● **Instructions to follow**
Report each line of the entries that contains the word "yield", copied in full.

=== Begin Enclosure ===

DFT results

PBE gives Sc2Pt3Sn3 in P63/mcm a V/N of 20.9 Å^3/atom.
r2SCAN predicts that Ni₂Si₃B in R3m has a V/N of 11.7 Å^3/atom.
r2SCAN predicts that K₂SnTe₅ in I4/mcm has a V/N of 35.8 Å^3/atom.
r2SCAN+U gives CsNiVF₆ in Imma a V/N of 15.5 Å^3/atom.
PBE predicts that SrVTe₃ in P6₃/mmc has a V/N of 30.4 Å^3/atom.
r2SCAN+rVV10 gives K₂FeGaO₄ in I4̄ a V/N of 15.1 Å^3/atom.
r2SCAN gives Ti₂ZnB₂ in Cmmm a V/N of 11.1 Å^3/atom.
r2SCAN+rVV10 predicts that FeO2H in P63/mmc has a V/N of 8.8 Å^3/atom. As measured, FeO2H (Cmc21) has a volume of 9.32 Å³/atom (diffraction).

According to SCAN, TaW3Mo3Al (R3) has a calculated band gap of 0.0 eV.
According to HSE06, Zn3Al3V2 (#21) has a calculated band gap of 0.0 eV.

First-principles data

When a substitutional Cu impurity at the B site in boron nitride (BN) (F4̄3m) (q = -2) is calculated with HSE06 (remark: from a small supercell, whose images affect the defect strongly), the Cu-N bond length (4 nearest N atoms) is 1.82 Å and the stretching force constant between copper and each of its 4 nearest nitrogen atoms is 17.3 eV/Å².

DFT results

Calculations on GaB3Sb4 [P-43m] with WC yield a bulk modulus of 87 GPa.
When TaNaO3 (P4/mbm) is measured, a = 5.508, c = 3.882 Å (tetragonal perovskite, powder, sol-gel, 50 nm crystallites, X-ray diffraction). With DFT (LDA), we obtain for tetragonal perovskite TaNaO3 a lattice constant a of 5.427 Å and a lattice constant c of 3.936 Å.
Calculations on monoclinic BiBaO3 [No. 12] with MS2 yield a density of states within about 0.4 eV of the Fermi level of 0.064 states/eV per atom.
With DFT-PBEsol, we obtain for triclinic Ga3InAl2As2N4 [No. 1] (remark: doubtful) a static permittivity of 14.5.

=== End Enclosure ===
=== Begin Enclosure ===

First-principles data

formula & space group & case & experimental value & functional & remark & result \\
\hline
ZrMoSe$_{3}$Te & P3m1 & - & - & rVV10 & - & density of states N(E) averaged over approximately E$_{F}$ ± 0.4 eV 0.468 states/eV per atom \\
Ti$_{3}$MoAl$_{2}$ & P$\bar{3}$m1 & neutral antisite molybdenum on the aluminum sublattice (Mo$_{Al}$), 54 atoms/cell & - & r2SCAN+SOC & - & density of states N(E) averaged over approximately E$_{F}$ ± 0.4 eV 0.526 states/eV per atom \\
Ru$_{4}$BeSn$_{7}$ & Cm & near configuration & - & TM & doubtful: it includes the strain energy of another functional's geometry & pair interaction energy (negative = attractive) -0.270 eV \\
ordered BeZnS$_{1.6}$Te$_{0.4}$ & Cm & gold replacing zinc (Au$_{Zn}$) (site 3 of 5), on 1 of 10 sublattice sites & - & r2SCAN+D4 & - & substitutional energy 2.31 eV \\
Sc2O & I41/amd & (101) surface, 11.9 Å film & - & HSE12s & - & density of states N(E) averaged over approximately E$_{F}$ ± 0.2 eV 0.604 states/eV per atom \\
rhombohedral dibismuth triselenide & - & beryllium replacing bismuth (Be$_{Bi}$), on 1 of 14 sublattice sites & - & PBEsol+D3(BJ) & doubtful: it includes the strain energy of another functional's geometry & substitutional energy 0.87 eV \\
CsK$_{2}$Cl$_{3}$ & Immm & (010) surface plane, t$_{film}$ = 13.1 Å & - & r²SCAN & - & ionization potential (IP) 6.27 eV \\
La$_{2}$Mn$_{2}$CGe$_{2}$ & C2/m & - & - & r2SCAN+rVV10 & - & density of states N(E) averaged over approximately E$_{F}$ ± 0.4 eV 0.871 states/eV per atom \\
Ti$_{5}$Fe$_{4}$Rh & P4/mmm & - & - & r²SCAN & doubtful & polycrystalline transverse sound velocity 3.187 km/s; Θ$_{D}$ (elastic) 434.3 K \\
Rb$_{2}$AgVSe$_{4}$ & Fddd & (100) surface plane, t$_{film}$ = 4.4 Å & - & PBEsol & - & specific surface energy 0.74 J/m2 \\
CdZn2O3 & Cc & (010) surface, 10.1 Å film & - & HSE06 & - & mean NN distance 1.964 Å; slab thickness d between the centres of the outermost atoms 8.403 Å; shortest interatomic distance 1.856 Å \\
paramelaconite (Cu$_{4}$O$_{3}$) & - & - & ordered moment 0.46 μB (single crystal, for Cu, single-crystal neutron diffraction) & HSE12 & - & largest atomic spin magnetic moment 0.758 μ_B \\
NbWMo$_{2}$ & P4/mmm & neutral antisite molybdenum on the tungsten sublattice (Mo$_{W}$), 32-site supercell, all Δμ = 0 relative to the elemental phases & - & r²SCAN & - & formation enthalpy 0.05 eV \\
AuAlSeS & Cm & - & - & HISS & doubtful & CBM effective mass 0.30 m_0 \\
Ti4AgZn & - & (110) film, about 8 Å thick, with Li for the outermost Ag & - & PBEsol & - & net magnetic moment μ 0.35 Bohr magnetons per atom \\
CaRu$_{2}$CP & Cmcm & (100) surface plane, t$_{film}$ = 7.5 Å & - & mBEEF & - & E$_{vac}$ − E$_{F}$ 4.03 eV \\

=== End Enclosure ===

● **Exercise output**
Calculations on GaB3Sb4 [P-43m] with WC yield a bulk modulus of 87 GPa.
Calculations on monoclinic BiBaO3 [No. 12] with MS2 yield a density of states within about 0.4 eV of the Fermi level of 0.064 states/eV per atom.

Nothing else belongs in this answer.